Learning outcomes

  • Design a context budget
  • Rank information by utility
  • Isolate untrusted content

Mental model

Context engineering designs the complete information environment for a model call: selection, ordering, compression, trust boundaries, and lifecycle.

Available information
Select and rank
Budget and isolate
Assemble context
Evaluate outcome

Theory

The system assembles stable instructions, current request, relevant state, retrieved evidence, examples, and tool results under a budget. Every segment should justify its expected utility. Context is refreshed at task boundaries, summarized with provenance, and isolated by trust level. The goal is the smallest sufficient context, not the longest prompt.

Alternatives and trade-offs

Long context retains raw material, retrieval selects external evidence, memory persists state, caching reuses stable prefixes, and fine-tuning moves stable behavior into parameters.
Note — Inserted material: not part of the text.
Approximate values from a learned model for known or invented materials (not simulated directly)

We ran ML-r2SCAN+rVV10 on Na2Sc2PaSe6 (space group C2/m, #12) (T/K = 300) and found that its lattice thermal conductivity κ_pure of isotopically pure material is 2.36 W m⁻¹ K⁻¹. When the (110) surface of LiAl3As2Te2 (space group P-4m2, #115) is calculated with ML-r2SCAN+rVV10, the IP is 5.55 eV. When Cd8Co4PtAu (space group P-6m2) is calculated with ML-DFT (r2SCAN), the shear elastic modulus is 30.6 GPa. We ran ML-DFT (r2SCAN) on Ag2Nb3TeSe6 (space group Amm2) and found that its shear elastic modulus is 22.0 GPa. We ran ML-r2SCAN+rVV10 on TlTbSe2 (space group R-3m) (remark: without LO-TO splitting) and found that its ω_max(Γ) is 170 cm^-1. We ran ML-DFT (r2SCAN) on LaScCu2Sn2 (space group P-3m1, #164) and found that its shear elastic modulus is 51 GPa. We ran ML-r2SCAN with HSE06 band edges on a V_O center in C9H12BrN3O4S (space group P-1, #2) (remark: further charges may be stable) and found that its transition level ε(+1/0) measured from the VBM is 0.30 eV. When BaCa2O3 (space group Immm, #71) is calculated with ML-DFT (r2SCAN), the bulk modulus B is 94 GPa. We ran ML-DFT (r2SCAN) on the (113) surface of Ba4SbP (space group P4/mmm, #123) and found that its energy of hydrogen adsorption with the regularized-restored SCAN (r²SCAN) functional is -0.76 eV. We ran ML-DFT (r2SCAN) on BaInZr17 (space group R3m) and found that its estimated VBM–CBM gap is 0.00 eV. When a TiTe2(0001)/Tb2O2Te(102) Schottky contact is calculated with ML-r2SCAN+rVV10 with HSE06 band edges (remark: this method failed a lab check; 4f levels left out), the ΦBn is 1.67 eV. We ran ML-DFT (r2SCAN) on Au4SiP8 (space group I41/a) and found that its bulk modulus B is 92 GPa. When Mg at infinite dilution in β-Co is calculated with ML-DFT (r2SCAN), the ΔH_sol (elemental solute reference) is 0.68 eV. When the (011) surface of Lu5MgMn2Fe6Re (space group Immm, #71) is calculated with ML-DFT (r2SCAN), the work function is 3.19 eV. When the LaPb3(100)/trigonal Si3N4(10-10) interface is calculated with ML-r2SCAN+rVV10 (remark: this method failed a lab check), the work of separation is 2.28 J/m^2. We ran ML-HSE06 + SOC on the interface of AlxGa1−xAs (x = 0.75) with AlxGa1−xAs (x = 0.25), strained to GaAs (110) (remark: this method failed a lab check) and found that its valence band offset of the first layer with respect to the second layer is -0.29 eV. We ran ML-r2SCAN+rVV10 on C11H18N2Sn (space group P-1, #2) and found that its hole effective mass mp* is 5.5 m₀. We ran ML-DFT (r2SCAN) on Th (space group P6_3/mmc, #194) and found that its plasma frequency ωp is 6.07 eV. We ran ML-r2SCAN+rVV10 on a V_Sb⁰ center in BiCu2SbS4 (space group P2_1/c, #14) (Sb-rich limit) and found that its formation enthalpy is 2.02 eV. When LaCeH2Cl4 (space group P-6m2, #187) is calculated with ML-r2SCAN+rVV10, the E_form is -2.15 eV atom⁻¹. We ran ML-r2SCAN+rVV10 on GeAs4Se8 (space group F-43m, #216) (remark: without LO-TO splitting) and found that its ω_max(Γ) is 275 cm^-1. When the (001) surface of EuBiOS2 (space group P4/nmm) (from the bulk band edges) is calculated with ML-hybrid DFT (HSE06), the IP is 5.53 eV. When Fe3(SeO3)4F (space group P6_3, #173) (T/K = 300) is calculated with ML-DFT (r2SCAN), the lattice thermal conductivity κ_pure of isotopically pure material is 2.22 W m⁻¹ K⁻¹. We ran ML-r2SCAN+U on K3Dy4AgCu24O32 (space group Im-3) (remark: 4f levels left out) and found that its estimated VBM–CBM gap is 0.82 eV. When Na3AgO2(112) covered by ScNbO4(110) is calculated with ML-r2SCAN+rVV10 with HSE06 band edges, the valence band offset of the film with respect to the substrate is -2.56 eV. We ran ML-DFT (r2SCAN) on the Co(Mg) alloy at 900 K and found that its grain boundary segregation free energy is -0.50 eV. We ran ML-r2SCAN+U+rVV10 on LiAlAgCl6 (space group R3, #146) and found that its E_form is -1.39 eV atom⁻¹. When the Nb–Mg exchange defect in Sr23MgNb4O32 (space group P-1, #2) (charge: 0) is calculated with ML-DFT (r2SCAN), the E_f (close antisite pair) is 0.82 eV. When hexagonal MoS2(0001) covered by LaAsTe(100) is calculated with ML-r2SCAN+rVV10 with HSE06 band edges, the valence band offset of the film with respect to the substrate is 1.15 eV. When NiRhIr2 (space group C2/m, #12) is calculated with ML-DFT (r2SCAN), the estimated VBM–CBM gap is 0.00 eV. When a VB2(10-12)/triclinic HfZrO4(001) [baddeleyite (001)] Schottky contact is calculated with ML-r2SCAN+rVV10 with HSE06 band edges (remark: this method failed a lab check), the ΦBn is 1.43 eV. We ran ML-hybrid DFT (HSE06) on the (0001) surface of Na6ZnS4 (space group P63mc) (from the bulk band edges) and found that its IP is 4.23 eV.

Failure modes and misconceptions

Do not dump full histories, mix instructions with evidence, keep stale summaries indefinitely, or measure only answer quality while ignoring tokens and latency.

Knowledge check

Reflect before revealing the guide

What criteria should determine whether an item enters a model context?

Decision scenario

For incident support, include the active alert, relevant runbook sections, recent approved actions, and current system state; omit unrelated historical logs.